The Final Order of Justice Katarynych, dated August 10, 2015, granting the Applicant mother custody of the child, Robbie Nool, born January 17, 2005, shall continue in full force and effect.
The Respondent father's access to the child named above shall be at the sole discretion of the Applicant mother, subject to the child's wishes and preferences.
There shall be no child support payable at this time given that the Respondent father is in receipt of Ontario Works. However, this is without prejudice to the Applicant mother to renew her claim for child support should she have better evidence that the father is working, or receiving an income greater than his current income, or that the Respondent father is capable of working.

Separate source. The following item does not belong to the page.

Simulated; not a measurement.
{"material": "I4₁/amd LuVO₄(100) on P-3m1 La₂O₃(01-11)", "family": "junctions of semiconductors and insulators", "design": {"substrate": "La2O3", "film": "LuVO4", "fit": 1}, "method": "One abrupt interface between two stoichiometric slabs in vacuum, at 0 K, with the film strained to the substrate. Indices are on the axes of each space group's standard setting. Each crystal was relaxed beforehand in r²SCAN+rVV10 in VASP. The learned potential PET-MAD ranked its faces and endings, and with D3 chose the arrangement, and but for magnetic metals and some other magnets set the film's thinning and inner displacements and each slab's far face, which DFT holds as they are. r²SCAN+rVV10 in our DFT code (PAW, 480 eV, dipole correction) relaxed up to 6 Å on each side of the interface, and the same atoms of each slab alone, for up to three pairs of endings. The values are those of the pair with the highest work of separation less the cost of its two cuts, which is the potential's. Band edges are those of the unstrained bulk crystals in HSE06, plus any spin–orbit shift from r²SCAN in VASP, lined up by the atoms' potentials in each slab's middle, and followed to the interface along any field there.", "check_against_measurements": {"summary": "The valence offsets were compared with published measurements on 103 pairs, whatever face was measured, and the conduction offsets on 40, many of them derived from measured gaps. They were 0.91 and 0.93 eV off (root mean square). Half of the valence offsets were within 0.38 eV, but 19 missed by over 1 eV, and the worst by 3.9 eV. Sorted afterwards, those with a face that is said to be made neutral by a partly filled plane, or with a warning of a field, did no better than predicting no change, and those with a gap of over 6 eV were about 1.2 eV off. The work and the dipole are unchecked. About a fifth of the library was added after this comparison: most of its magnets, ordered alloys and semimetals, every crystal of over 24 atoms, and those with Pr, Nd or a noble gas.", "properties": {"valence offset": {"bar": "missed, with a mean error in a change of 0.92 eV, against a bar of 0.35 and 1.76 for predicting no change", "least_change_taken_as_resolved": "0.95 eV"}, "conduction offset": {"bar": "missed, with a mean error in a change of 0.70 eV, against a bar of 0.35 and 1.42 for predicting no change", "least_change_taken_as_resolved": "0.95 eV"}}}, "known_limit": "Where our DFT code holds a lanthanide's 4f shell in the core, it uses pslibrary's PAW files with an added f projector. That projector was set by agreement with VASP, so a repeat in VASP isn't wholly independent.", "warnings": ["The 4f electrons of Lu are held in the core, as for a trivalent atom, by pslibrary's PAW files with an added f projector that was set by agreement with VASP.", "Nothing tests whether the two crystals would react, or whether this interface could be grown. Other faces, endings or oxygen contents can give very different values."], "caution": "Some of these results are doubtful; see the notes after them.", "substrate": {"formula": "La2O3", "space_group": "P-3m1", "lattice_lengths_A": [3.924, 3.924, 6.077], "face": "(01-11)", "cells_in_the_ending": 1, "outer_planes_before_relaxing": "O, LaO at 0.8 Å, La at 1.2 Å, O at 1.9 Å", "hse06_gap_eV": 5.27, "r2scan_rvv10_gap_without_spin_orbit_coupling_eV": 4.18, "spin_orbit_coupling_included": true, "bare_ionisation_energy_eV": 5.92, "bare_electron_affinity_eV": 0.65}, "film": {"formula": "LuVO4", "space_group": "I4_1/amd", "lattice_lengths_A": [6.945, 6.945, 6.195], "face": "(100)", "cells_in_the_ending": 1, "outer_planes_before_relaxing": "O₂, Lu₂V₂O₄ at 1.3 Å, O₂ at 2.6 Å", "note": "The lattice lengths are the unstrained crystal's, and the bare levels the strained film's.", "hse06_gap_eV": 4.42, "r2scan_rvv10_gap_without_spin_orbit_coupling_eV": 3.26, "spin_orbit_coupling_included": true, "bare_ionisation_energy_eV": 8.89, "bare_electron_affinity_eV": 4.47}, "fit": "2 cells of LuVO₄(100) on 3 of La₂O₃(01-11), with [011] along [10-1-1], in 82.0 Å² and 249 atoms; the film is strained by +0.2% and −5.0% in the plane and +1.8% along its normal", "values": {"valence_offset_eV": -1.91, "conduction_offset_eV": -2.76, "work_of_separation_J_per_m2": 0.87, "shortest_distance_across_A": 2.1, "interface_dipole_eV": 1.06, "alignment": "staggered (type II), with the lower conduction edge in LuVO₄ and the higher valence edge in La₂O₃"}, "standard_errors": {}, "definitions": {"valence_offset_eV": "The film's valence edge less the substrate's.", "conduction_offset_eV": "The film's conduction edge less the substrate's.", "work_of_separation_J_per_m2": "The energy to part the interface into two relaxed slabs, with the film still strained.", "shortest_distance_across_A": "The shortest distance between an atom of the substrate and one of the film.", "interface_dipole_eV": "How far joining raises the film's levels against the substrate's, from where a common vacuum level puts them."}, "search": ["the learned potential PET-MAD, with D3's dispersion, relaxed 32 placings, and has a work of separation of 0.94 J/m² for this one", "La₂O₃ ends, before relaxing and in one cell of its face, in O, LaO at 0.8 Å, La at 1.2 Å, O at 1.9 Å", "LuVO₄ ends, before relaxing and in one cell of its face, in O₂, Lu₂V₂O₄ at 1.3 Å, O₂ at 2.6 Å"], "other_endings": [], "bonding": "shortest distance across 2.10 Å (Lu–O, the film's atom first); contacts within 1.17 times their covalent radii and 0.7 Å of both atoms' shortest: Lu–O 3.7 per nm² at 2.10–2.22 Å, O–La 14.6 per nm² at 2.57–3.19 Å, Lu–La 1.2 per nm² at 4.34 Å", "structure": {"cell_A": [[5.886, 6.963, 0.0], [-5.886, 6.963, 0.0], [0.0, 0.0, 56.0]], "symbols": "O La O La O O La O La O O La O La O O La O La O O La O La O O La O La O O La O La O O La O La O O La O La O O La O La O O La O La O O La O La O O La O La O O La O La O O La O La O O La O La O O La O La O O La O La O O La O La O O La O La O O La O La O O O Lu Lu V V O O O O O O O O Lu Lu V V O O O O O O O O Lu Lu V V O O O O O O O O Lu Lu V V O O O O O O O O Lu Lu V V O O O O O O O O Lu Lu V V O O O O O O O O Lu Lu V V O O O O O O O O Lu Lu V V O O O O O O O O Lu Lu V V O O O O O O O O Lu Lu V V O O O O O O O O Lu Lu V V O O O O O O O O Lu Lu V V O O O O O O", "substrate_atoms": 105, "positions_from_the_learned_potential_A": [[-0.0, 12.93, 7.51], [-3.93, 4.84, 8.09], [0.0, 9.79, 8.52], [1.96, 8.01, 8.65], [-0.0, 6.9, 9.3], [1.96, 11.31, 10.37], [-0.0, 10.14, 10.99], [1.96, 8.27, 11.2], [-3.92, 6.43, 11.58], [0.0, 12.28, 12.22], [0.0, 9.62, 13.32], [1.96, 8.49, 13.98], [-3.92, 6.63, 14.25], [0.0, 11.74, 14.51], [1.96, 10.62, 15.17], [1.96, 7.96, 16.28], [-3.92, 6.83, 16.95], [0.0, 11.94, 17.21], [1.96, 10.09, 17.47], [0.0, 8.96, 18.14], [-3.92, 6.3, 19.25], [0.0, 12.13, 19.92], [1.96, 10.28, 20.18], [-0.0, 8.43, 20.44], [1.96, 7.3, 21.11], [-0.04, 11.64, 22.2], [1.95, 10.55, 22.89], [-0.11, 8.69, 23.25], [-5.86, 6.94, 23.42], [-4.0, 5.75, 24.05], [1.78, 10.05, 25.17], [-0.1, 8.93, 25.78], [-1.74, 7.19, 25.75], [-3.9, 5.18, 26.29], [0.03, 10.86, 27.28], [1.96, 5.97, 7.51], [3.92, 4.84, 8.09], [1.97, 2.83, 8.52], [-1.96, 8.01, 8.65], [-3.92, 6.9, 9.3], [-1.96, 11.31, 10.37], [1.96, 3.18, 10.99], [-1.96, 8.27, 11.2], [3.92, 6.43, 11.58], [1.96, 5.31, 12.22], [1.96, 2.65, 13.32], [-1.96, 8.49, 13.98], [3.92, 6.63, 14.25], [1.96, 4.78, 14.51], [-1.96, 10.62, 15.17], [-1.96, 7.96, 16.28], [3.92, 6.83, 16.95], [1.96, 4.98, 17.21], [-1.96, 10.09, 17.47], [-3.92, 8.96, 18.14], [3.92, 6.3, 19.25], [1.96, 5.17, 19.92], [-1.96, 10.28, 20.18], [-3.92, 8.43, 20.44], [-1.96, 7.3, 21.11], [2.03, 4.72, 22.2], [-2.0, 10.51, 22.96], [-3.73, 8.72, 22.83], [2.0, 6.84, 23.44], [4.02, 5.78, 24.23], [-2.26, 10.18, 25.39], [-4.06, 8.87, 26.23], [-5.7, 6.78, 26.35], [4.15, 5.29, 26.45], [0.16, 3.23, 27.34], [-1.96, 5.97, 7.51], [-0.0, 4.84, 8.09], [-1.96, 2.83, 8.52], [-0.0, 1.05, 8.65], [3.92, 6.9, 9.3], [0.0, 4.35, 10.37], [-1.96, 3.18, 10.99], [-0.0, 1.31, 11.2], [0.0, 6.43, 11.58], [-1.96, 5.31, 12.22], [-1.96, 2.65, 13.32], [0.0, 1.53, 13.98], [0.0, 6.63, 14.25], [-1.96, 4.78, 14.51], [0.0, 3.65, 15.17], [-0.0, 0.99, 16.28], [0.0, 6.83, 16.95], [-1.96, 4.98, 17.21], [-0.0, 3.12, 17.47], [3.92, 8.96, 18.14], [-0.0, 6.3, 19.25], [-1.96, 5.17, 19.92], [0.0, 3.32, 20.18], [3.92, 8.43, 20.44], [0.0, 0.34, 21.11], [-1.96, 4.66, 22.18], [0.03, 3.54, 22.84], [3.75, 8.71, 23.1], [-1.95, 6.78, 23.39], [0.12, 5.54, 24.0], [0.15, 2.17, 24.76], [3.95, 9.11, 25.86], [1.6, 7.14, 25.88], [-0.07, 5.44, 26.28], [-1.84, 4.3, 25.57], [0.41, 3.67, 48.49], [-0.56, 7.14, 48.49], [-2.3, 7.15, 47.1], [2.14, 3.66, 47.1], [-0.75, 10.63, 47.3], [-5.28, 7.14, 47.3], [-1.86, 9.32, 47.34], [-4.17, 8.44,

[41] I thank counsel for their helpful submissions and presentation on this motion.
Released: October 24, 2016
Signed: "Justice Sheilagh O'Connell"
Footnotes
[1] See Bandas v. Demidarche, 2013 ONCJ 679, Dawson-Fisher v. Fisher, 2011 ONCJ 489, Herrera v. Raji, 2011 ONCJ 398, Askalan v. Taleb, 2012 ONSC 4746, J.F. v. V.C., and in general, in addressing the principle of proportionality, see the Supreme Court of Canada's notable decision in Hryniak v. Mauldin, 2014 SCC 7.